The same observations came through, but strength 0.8 fared better this time, resulting in a slightly modified, yet appealing, outfit. Another happy accident! Also note that these Y grid are of my initial run so they are not cherry picked, I did re-run some of them again to see if the same observations occurred and it did. Unless someone is really interested in seeing the other tests I won't paste it here as it hardly deviates from the outcome so making reproducible.
Perplexed by the Lucy baseline test's failure, I generated a couple of Lucy images with more tags, then replaced them with Kiwi LoRA at epochs 27 and 30 at the observed strengths. The images turned out quite decent.
Before I leave you with the intriguing image of Kiwi, please be advised that the following illustration, generated by our text-to-image AI, may be considered suggestive or risqué to some viewers. While one could argue about whether AI-generated content constitutes "art," the fact that it evokes a reaction in me makes it worth appreciating. If you're easily offended by such content, I suggest you proceed with caution or skip it altogether. But for those of you who appreciate the captivating side of “visuals”, enjoy this alluring piece.
Here we are, the grand finale. Let's describe the image of , Kiwi, in a tactful manner.

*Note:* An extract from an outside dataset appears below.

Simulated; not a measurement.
{"formula": "Al2O3", "space_group": "C2/m", "property": "point defect", "of": {"defect": "O vacancy", "site": ["O", "4i", 0.1606, 0, 0.6089]}, "method": {"name": "r²SCAN supercell at one k-point, searched from several starting structures in PBEsol, corrected for its size, and set against HSE06's band edges, with the energies of the states that are stable or nearly so from a larger supercell of 190 atoms", "program": "VASP 6.6.1, with our DFT code for the band edges and the permittivity, and pydefect 0.10.1 for the correction", "known_error": "Seven anion vacancies' levels were 0.6 eV from measured ones on average; formation energies were 0.5 eV off for Schottky and Frenkel pairs, nearly all in halides, and a like calculation of neutral oxygen vacancies was 0.8 eV off; those tests had no larger supercell."}, "notes": ["Only the nearest neighbours are listed, so longer bonds may be left out. An element's sites are numbered in the order in which the structure lists them. HSE06 often makes so wide a gap too narrow, by a few tenths of an eV or, in the widest, by over 2 eV, so levels may lie further from one edge or both than is given, and one just inside the true gap may be missed. The edges' error also passes into the formation energies of charged states, and of those with a shallow or localised carrier.", "The remaining notes are on the crystal's structure and ground state.", "A real form can lie above another if it is made at high pressure or temperature. DFT can also misrank two forms, as r²SCAN puts rutile above anatase, and hcp Co above bcc.", "The gap in r²SCAN is typically 20 to 30% too narrow, by our tests."], "caution": "Some of these results are doubtful; see the notes after them.", "structure": {"cell": {"a": 11.809, "b": 2.91, "c": 5.62, "beta": 104.05}, "sites": [["Al", "4i", 0.0904, 0, 0.2957], ["Al", "4i", 0.342, 0, 0.1828], ["O", "4i", 0.1606, 0, 0.6089], ["O", "4i", 0.1735, 0, 0.067], ["O", "4i", 0.4952, 0, 0.7573]], "relaxed_in": "r²SCAN", "starting_structure": "a measured one from the Crystallography Open Database"}, "values": {"host_band_gap_eV": 6.56, "stable_charges": [2, 0], "further_charges_may_be_stable": true, "transition_levels": [{"charges": "+2/0", "above_valence_band_eV": 3.48, "below_conduction_band_eV": 3.09}], "formation_energy_with_fermi_level_at_valence_band_top_eV": {"+2": -5.34, "+1": -1.8, "0": 1.62}, "formation_energy_with_fermi_level_in_mid_gap_eV": 1.23, "growth_for_these_energies": {"favours_the_defect": "most", "chemical_potentials_from_elements_at_0_K_eV": {"O": -5.48}, "in_equilibrium_with": ["elemental Al"]}, "opposite_growth": {"chemical_potentials_from_elements_at_0_K_eV": {"O": -1.1}, "in_equilibrium_with": ["O₂ gas at 1000 K and 1 bar"], "adds_to_formation_energy_eV": 4.38}, "capture_of_a_carrier": {"charge_before": 0, "captures": "hole", "zero_phonon_line_eV": 3.41, "relaxation_energy_eV": 1.64, "mean_phonon_energy_meV": 67, "huang_rhys_factor": 24.4, "classical_barrier_to_nonradiative_capture_eV": 0.48, "emission_peak_if_radiative_eV": 1.77, "emission_width_at_300_K_eV": 0.84}}, "ground_state": {"method": "r²SCAN", "program": "our DFT code", "energy_above_hull_meV_per_atom": 21, "magnetic_order": "none"}, "notes_on_the_results": {"notes": ["Charges from +2 to 0 were calculated, in a supercell of 100 atoms whose images lie 10.2 Å apart. There, at one mean-value k-point, away from Γ, VASP relaxed 30 defect structures with PBEsol, and then, with r²SCAN, the best at each charge that the defect held. A relaxation stops, often at its first step in the second functional, once it is predicted to gain under 4 meV more in the first or 8 meV in the second, and that gain is counted. One that runs out of steps may have up to 50 meV left. The size correction (after Kumagai and Oba) uses a static permittivity of 8.0 to 8.5 by axis. Each of three sites of O had its own search through the charges. The numbers here are for the site O1, on which the defect costs least in r²SCAN, to within 0.1 eV, in mid-gap.", "Aligned by the mean electrostatic potential, HSE06's valence-band top lies 0.91 eV below r²SCAN's, and its conduction-band bottom 0.09 eV above r²SCAN's, whose gap is 5.56 eV with the supercell's settings. Unless it is said below, a deep level stays put while those edges move, so its depth changes by that edge's shift.", "With r²SCAN, VASP also relaxed the states that are stable or nearly so in a larger supercell, of 190 atoms whose images lie 12.9 Å apart, and corrected them likewise. That changed their energies by +0.04 eV at +2, −0.01 eV at +1 and +0.01 eV at 0. The results include those changes, while the structures, the relaxation that follows a capture and any other state's energy are the first cell's. Counting from the valence-band top, the first cell alone gave (+2/0) at 3.49 eV.", "The level (+2/0) takes more than one electron at once, but there the charge +1 lies 0.06 eV higher, so near that a negative U isn't shown.", "At a charge of +2, one Al atom nearby moves 1.2 Å away from the site, and then has 3 O at 1.76 Å. At a charge of 0, its 3 nearest Al (at first 1.75 to 1.87 Å away) move by up to 0.2 Å inwards.", "At a charge of 0 the defect can capture a hole from the valence-band top, which frees 3.41 eV. The atoms then move, by 2.1 amu^½ Å in mass-weighted distance, and give 1.64 eV to phonons, so the emission peaks at 1.77 eV. Of that relaxation, 0.45 eV is the correction for the cell's size, mostly for the ions' polarisation beyond it. The motion and its forces are only those within the cell. By the forces that set off that motion, the phonons' mean energy is 67 meV, and so the Huang–Rhys factor is 24. That makes the band 0.78 eV wide at half its height in the cold, and 0.84 eV at 300 K. The two states' parabolas cross 0.48 eV up, which is the classical barrier to capture without light. Any error in HSE06's gap passes into these energies. This capture is at the level (+1/0), 3.41 eV above the valence-band top and 3.15 eV below the conduction-band bottom. That isn't among the levels above, since the state at a charge of +1 misses being stable by 0.06 eV where it comes nearest. In that state, with one unpaired electron, its 3 nearest Al (at first 1.75 to 1.87 Å away) move about 0.15 Å outwards. Stiff modes rule the phonons' mean energy, so the Huang–Rhys factor is a lower bound. The hole is taken from its band's edge, though by this method it first traps itself in this crystal, by 0.68 eV, which would lower the zero-phonon line by as much. In our tests in GaN, this method's emission peaks were 0.15 to 0.9 eV too low.", "No run was made at a negative charge, since the search stops where PBEsol shows no level of the defect's own for more electrons, so such a state isn't ruled out.", "The levels on the other sites are only for information, and are from r²SCAN's energies in the first supercell, counted from HSE06's valence-band top. On O2 it costs 0.16 eV more in mid-gap, and has (+2/0) at 3.53 eV. On O3 it costs 0.11 eV more in mid-gap, and has (+2/0) at 2.92 eV; (0/−1) at 6.55 eV. Another site is within 0.1 eV of the cheapest somewhere in the gap, and its donor level may differ from the reported site's by over 0.25 eV, so the real crystal may have both sites' levels.", "O₂ is taken as no richer than at 1000 K and 1 bar, and all else is at 0 K. With the Fermi level less than 2.67 eV above the valence-band top its energy is below zero, so it would form until it had pushed the Fermi level back.", "The remaining notes are on the crystal's structure and ground state.", "The crystal lies 21 meV per atom above another structure of this formula, a measured one (COD 2300448) in space group R-3c."]}, "run_times": {"this_property": ["Our DFT code, r²SCAN single point (10 atoms, 96 k-points): 4 s on 4 vCPUs (AMD EPYC 9R45).", "Our DFT code, HSE06 single point with band energies (10 atoms, 80 k-points, bands at 3 k-points): 26 s on 16 vCPUs (AMD EPYC).", "Our DFT code, r²SCAN single point with band energies (10 atoms, 200 k-points, bands at 4 k-points): 7 s on 4 vCPUs (AMD EPYC).", "Our DFT code, r²SCAN DFPT Γ-point phonons, permittivity and Born charges with their ground state (10 atoms, 96 k-points, further k-points of its own for the field's response): 26 s on 4 vCPUs (Intel Xeon 6975P-C).", "pydefect, finite-size charge corrections, 30 runs: 2 to 3 s each on 4 vCPUs (AMD EPYC), summing to 70 s.", "Its runs, timed or not, include those on the perfect crystal, and any on an element, but not those behind its hull of competing phases."]}}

At last, I have an image of Kiwi that I'm genuinely pleased with. The shot captures her looking down and to the side, her gaze meeting the viewer's. Her face and hair are well-rendered, and she sports a form-fitting bikini that showcases her ample assets (Although admittedly this does not match her character 100%). The pose, with her hand on her hip, subtly hints at her tattoos. Also her default clothes are there. While it's a suggestive image, it's also undeniably captivating.
However, there are a few minor issues with the clothing and the jacket's odd "folding in" effect. These imperfections can be easily fixed with inpainting or Photoshop, which I might tackle as a personal project.
In conclusion, I hope you've enjoyed this journey of creating and refining the character LoRA of Kiwi, as much as I have. It's been an exciting process, filled with trial and error, and I appreciate you joining me on this adventure. Keep an eye out for future blog posts as we continue to explore and experiment.